As previously seen, some characters have a special meaning when following the escape character "\". Besides escaping the kind of quote used as the str object's delimiter, ' or ", most of these escape sequences (i.e., "\" with the subsequent character), act as a control character that moves the "cursor" in the output without generating any pixel on the screen. Because of that, we only see the effect of such escape sequences when used with the print() function. The documentation lists all available escape sequences, of which we show the most important ones below.

The most common escape sequence is "\n" that "prints" a newline character that is also called the line feed character or LF for short.

In [1]:

"This is a sentence\nthat is printed\non three lines."

Out[1]:

'This is a sentence\nthat is printed\non three lines.'

In [2]:

print("This is a sentence\nthat is printed\non three lines.")

This is a sentence
that is printed
on three lines.

"\b" is the backspace character , or BS for short, that moves the cursor back by one character.

In [3]:

print("ABC\bX")

ABX

In [4]:

print("ABC\bXY")

ABXY

Similarly, "\r" is the carriage return character , or CR for short, that moves the cursor back to the beginning of the line.

In [5]:

print("ABC\rX")

XBC

In [6]:

print("ABC\rXY")

XYC

While Linux and modern MacOS systems use solely "\n" to express a new line, Windows systems default to using "\r\n". This may lead to "weird" bugs on software projects where people using both kind of operating systems collaborate.

In [7]:

print("This is a sentence\r\nthat is printed\r\non three lines.")

This is a sentence
that is printed
on three lines.

"\t" makes the cursor "jump" in equidistant tab stops.
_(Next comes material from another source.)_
Estimates, from a fitted model

The ML-estimated indentation hardness shown by HfScTiNbC5N [Fm-3m] is 22 GPa. As discussed, the ML-estimated hardness of Zr$_3$Ga$_4$ (space group Immm) is 4.90 gigapascals.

That may be useful for formatting a program with lengthy and tabular results.

In [8]:

print("Jump\tfrom\ttab\tstop\tto\ttab\tstop.\nThe\tsecond\tline\tdoes\tso\ttoo.")

Jump	from	tab	stop	to	tab	stop.
The	second	line	does	so	too.

Raw Strings¶

Sometimes we do not want the backslash "\" and its subsequent character be interpreted as an escape sequence. For example, let's print a typical installation path on a Windows systems. Obviously, the newline character "\n" does not makes sense here.

In [9]:

print("C:\Programs\new_application")

C:\Programs
ew_application

<>:1: SyntaxWarning: invalid escape sequence '\P'
<>:1: SyntaxWarning: invalid escape sequence '\P'
/tmp/ipykernel_159416/1102122489.py:1: SyntaxWarning: invalid escape sequence '\P'
  print("C:\Programs\new_application")

Some str objects even produce a SyntaxError because the "\U" can not be interpreted as a Unicode code point (cf., next section).

In [10]:

print("C:\Users\Administrator\Desktop\Project")

  Cell In[10], line 1
    print("C:\Users\Administrator\Desktop\Project")
          ^
SyntaxError: (unicode error) 'unicodeescape' codec can't decode bytes in position 2-3: truncated \UXXXXXXXX escape

A simple solution would be to escape the escape character with a second backslash "\".

In [11]:

print("C:\\Programs\\new_application")

C:\Programs\new_application

In [12]:

print("C:\\Users\\Administrator\\Desktop\\Project")

C:\Users\Administrator\Desktop\Project

However, this is tedious to remember and type. For such use cases, Python allows to prefix any string literal with a r. The literal is then interpreted in a "raw" way.

In [13]:

print(r"C:\Programs\new_application")

C:\Programs\new_application

In [14]:

print(r"C:\Users\Administrator\Desktop\Project")

C:\Users\Administrator\Desktop\Project

Characters are Numbers with a Convention¶

So far, we used the term character without any further consideration. In this section, we briefly look into what characters are and how they are modeled in software.

Chapter 5 gives us an idea on how individual bits are used to express all types of numbers, from "simple" int objects to "complex" float ones. To model characters, another layer of abstraction is put on top of whole numbers. So, just as bits are used to express integers, they themselves are used to express characters.

ASCII¶

Many conventions have been developed as to what integer is associated with which character. The most basic one that was also adopted around the world is the the so-called American Standard Code for Information Interchange , or ASCII for short. It uses 7 bits of information to map the unprintable control characters as well as the printable letters of the alphabet, numbers, and common symbols to the numbers 0 through 127.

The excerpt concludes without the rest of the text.